- Extract to read -
◆ ◆ ◆ ◆ ◆

Just in time for the season of sequels and reboots, we are in the middle of yet another “will they-won’t they” moment between the Greek government, the EU (specifically Germany), and the International Monetary Fund (IMU). In the typical mix of bluster and honesty we see in every rehashed release, each party appears to be ready to walk away from the table but is thoroughly confident their unreasonable, unrelenting partner will bend in the end.
We’ve all seen this script; we know how it ends: Greece accepts a little more humiliation, Germany grumbles at a few minor concessions, money changes hands, and the world moves on.
Or maybe not this time. Maybe everyone has finally caught on that the best way forward is to blow up the franchise and move on.
For the first time, some people are refusing to tow the line that Greece will remain in the Euro and friendships will remain strong between nations. Members of the EU and IMU have become increasingly vocal, and yesterday, Greece’s national bank outright predicted the doom and gloom apocalypse summer blockbusters are supposed to narrowly avoid.
In truth, we’ve probably reached and passed the chance for a Hollywood happy ending. Compromise seems more and more impossible, and without the ability to write in a deus ex machina solution, we may be staring at a very real breakdown in relations.
Atypical of most sequels, the answers are not black and white. There are no villains in this piece who only need to be defeated or convinced of their errors for it all to work out well. Germany very rightly wants a return on its investments and stringent proof the Greek government will continue on the road to EU standards (to avoid this situation in the future). Greece equally rightly wants a reduction in its debt burden so it can feed its people and end a devastating six year depression.
Both sides are right from their perspectives and both appear to be unshakable in their rightness. The problem is both sides feel they’ve given as much as they can give. Greece feels it has suffered enough and needs relief. Germany only has to wave its receipts in the air to make their point.

◆ ◆ ◆ ◆ ◆

Answer these questions from the text on the Greek debt standoff above.
(a) In the familiar ending of the "script," what does Greece accept?
(b) Which institution predicted the "doom and gloom apocalypse"?
(c) What two things does Germany want?

- Information shown -
◆ ◆ ◆ ◆ ◆

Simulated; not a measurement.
{"formula": "BaSrS2", "space_group": "R-3m", "property": "lattice thermal conductivity", "of": {"temperature_K": 300}, "method": {"name": "the phonons' Boltzmann equation with three-phonon, four-phonon and isotope scattering, and wave-like tunnelling between branches, on forces from r²SCAN+rVV10", "program": "The DFT code, phono3py 4.13 and FourPhonon 1.3, with our own scripts for the force constants", "known_error": "In our test of r²SCAN near 300 K on 44 crystals that are bonded in three dimensions, it lay typically 13% above single crystals' measured values and 50% above polycrystals', and one in ten was off by a factor of 2."}, "notes": ["Ba and Sr are ordered here on sites with like surroundings, over which a real sample may mix them at random. The conductivity is the ordered model's. Scattering by disorder is left out, so the disordered alloy's may be several times lower, above all where it mixes unlike masses.", "The conductivity is a mean over directions, for the perfect lattice as it is at 0 K, whether or not that survives to this temperature.", "The force constants were fitted to the forces in 108 randomly displaced supercells, with Born charges found by perturbation theory with r²SCAN.", "The strongest bonds set the cubic forces' share, which says little of a loosely held atom.", "The carriers' medians are weighted by the heat that each mode carries, and that of the free path needn't be the product of the other two. These medians follow whichever modes still carry the heat, so more scattering can raise them.", "Branches are counted from the lowest at each wavevector.", "The phonons' mesh has 3,249 wavevectors, and a listed mode's share of the heat is that of all its equivalent wavevectors together. The modes nearest Γ also stand for the longer waves that the mesh misses, so their shares, and those of the lowest frequencies, depend on the mesh.", "Tunnelling between branches is in the conductivity, and is left out of the shares of the heat and of the medians.", "The grains' walls are taken to scatter every phonon. The values by axis within one grain include tunnelling.", "Wavevectors q are in the reciprocal axes of the conventional cell.", "The remaining notes are on the crystal's structure and ground state.", "The gap in r²SCAN+rVV10 is typically 20 to 30% too narrow, by our tests."], "structure": {"cell": {"a": 4.382, "c": 21.543}, "sites": [["Ba", "3a", 0, 0, 0], ["Sr", "3b", 0, 0, 0.5], ["S", "6c", 0, 0, 0.2453]], "relaxed_in": "r²SCAN+rVV10", "starting_structure": "a calculated one from the Alexandria database"}, "values": {"conductivity_W_per_m_K": 6.0, "conductivity_by_axis_W_per_m_K": {"a": 6.0, "b": 6.0, "c": 6.2}, "isotopically_pure_conductivity_W_per_m_K": 6.1, "conductivity_in_100_nm_grains_W_per_m_K": 3.6, "conductivity_by_axis_within_one_100_nm_grain_W_per_m_K": {"a": 3.8, "b": 3.8, "c": 3.3}, "frequency_below_which_heat_is_carried_in_100_nm_grains_cm-1": {"50%": 70, "90%": 138}, "percent_of_heat_by_the_lowest_three_branches_in_100_nm_grains": 69, "lattice_thermal_diffusivity_mm2_per_s": 4.6, "isochoric_heat_capacity_MJ_per_m3_K": 1.32, "heat_carriers": {"median_free_path_nm": 43, "median_speed_km_per_s": 2.2, "median_lifetime_ps": 19, "percent_of_heat_capacity_that_carries_half_the_heat": 1.6}, "frequency_below_which_heat_is_carried_cm-1": {"50%": 49, "90%": 123}, "percent_of_heat_by_frequency_cm-1": {"0 to 20": 14, "20 to 40": 27, "40 to 60": 17, "60 to 80": 17, "80 to 100": 7, "100 to 120": 6, "120 to 140": 5, "140 to 160": 1, "over 160": 4}, "percent_of_heat_by_branch": {"1": 38, "2": 21, "3": 21, "4": 4, "5": 6, "6": 5, "7 to 12": 4}, "modes_that_carry_the_most_heat": [{"branch": 1, "at": "q = (1/19, 1/19, 0)", "equivalent_wavevectors": 6, "frequency_cm-1": 19, "speed_km_per_s": 2.3, "lifetime_ps": 410, "percent_of_heat": 3.1}, {"branch": 3, "at": "q = (0, 0, 1/3)", "equivalent_wavevectors": 2, "frequency_cm-1": 23, "speed_km_per_s": 4.5, "lifetime_ps": 200, "percent_of_heat": 3.0}, {"branch": 1, "at": "q = (0, 1/19, 1/3)", "equivalent_wavevectors": 6, "frequency_cm-1": 17, "speed_km_per_s": 2.5, "lifetime_ps": 280, "percent_of_heat": 3.0}, {"branch": 3, "at": "q = (1/19, 0, 0)", "equivalent_wavevectors": 6, "frequency_cm-1": 22, "speed_km_per_s": 4.9, "lifetime_ps": 65, "percent_of_heat": 2.7}, {"branch": 1, "at": "q = (1/19, 0, 1/3)", "equivalent_wavevectors": 6, "frequency_cm-1": 17, "speed_km_per_s": 2.4, "lifetime_ps": 260, "percent_of_heat": 2.6}, {"branch": 2, "at": "q = (1/19, 0, 1/3)", "equivalent_wavevectors": 6, "frequency_cm-1": 17, "speed_km_per_s": 2.6, "lifetime_ps": 200, "percent_of_heat": 2.4}, {"branch": 1, "at": "q = (1/19, 1/19, 2/3)", "equivalent_wavevectors": 12, "frequency_cm-1": 30, "speed_km_per_s": 2.2, "lifetime_ps": 170, "percent_of_heat": 2.1}, {"branch": 3, "at": "q = (0, 1/19, 1/3)", "equivalent_wavevectors": 6, "frequency_cm-1": 32, "speed_km_per_s": 4.5, "lifetime_ps": 43, "percent_of_heat": 1.6}], "heat_capacity_weighted_anharmonic_linewidth_percent_of_frequency": 1.6, "cubic_forces_at_classical_thermal_displacements_percent_of_harmonic": 19, "four_phonon_percent_of_heat_carrying_phonons_scattering": 7, "tunnelling_percent_of_conductivity": 1}, "ground_state": {"method": "r²SCAN+rVV10", "program": "dft", "energy_above_hull_meV_per_atom": 13, "magnetic_order": "none"}, "notes_on_the_results": {"notes": ["The conductivity would be 8% higher without four-phonon scattering, and unchanged in the relaxation-time approximation.", "Our own correction for the longest sound waves, which phono3py's mesh samples poorly, gives 9% of the conductivity.", "By the fitted force constants, the lowest optical mode at Γ is 90 cm⁻¹, moving the atoms mostly perpendicular to c, with 52% of its kinetic energy on Sr and 46% on Ba; and the lowest mode of the waves that double the cell, at q = (0, 0, 3/2), is 59 cm⁻¹, moving the atoms mostly perpendicular to c, with 92% of its kinetic energy on Ba. A mode can be low because its atoms are heavy, so these shares needn't show which atom is held most loosely.", "A separate calculation of its harmonic spectrum, by frozen waves, found no imaginary mode at its own wavevectors."]}, "run_times": {"this_property": ["Drawing of randomly displaced supercells: 1 s on 4 vCPUs (AMD EPYC).", "r²SCAN+rVV10 single point, 80 runs: from 6 s (20 atoms, 16 k-points) to 15 s (32 atoms, 18 k-points) on 16 vCPUs (AMD EPYC), summing to 12 min.", "r²SCAN+rVV10 single point, 32 runs: from 8 s (16 atoms, 2×2×2 k-mesh) to 18 s (24 atoms, 2×2×2 k-mesh) on 4 vCPUs (AMD EPYC), summing to 7.6 min.", "r²SCAN DFPT permittivity and Born charges with their ground state (4 atoms, 108 k-points, further k-points of its own for the field's response): 11 s on 4 vCPUs (Intel Xeon).", "phono3py and FourPhonon, phonon Boltzmann transport with three-phonon scattering and randomly sampled four-phonon processes, after a fit of force constants to given forces (4 atoms, 3,249 three-phonon q-points): 2.4 min on 16 vCPUs (Intel Xeon).", "Together these used 4.4 vCPU-hours."]}}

◆ ◆ ◆ ◆ ◆

- Expected output -
(a) A little more humiliation.
(b) Greece's national bank.
(c) A return on its investments and stringent proof that the Greek government will continue on the road to EU standards.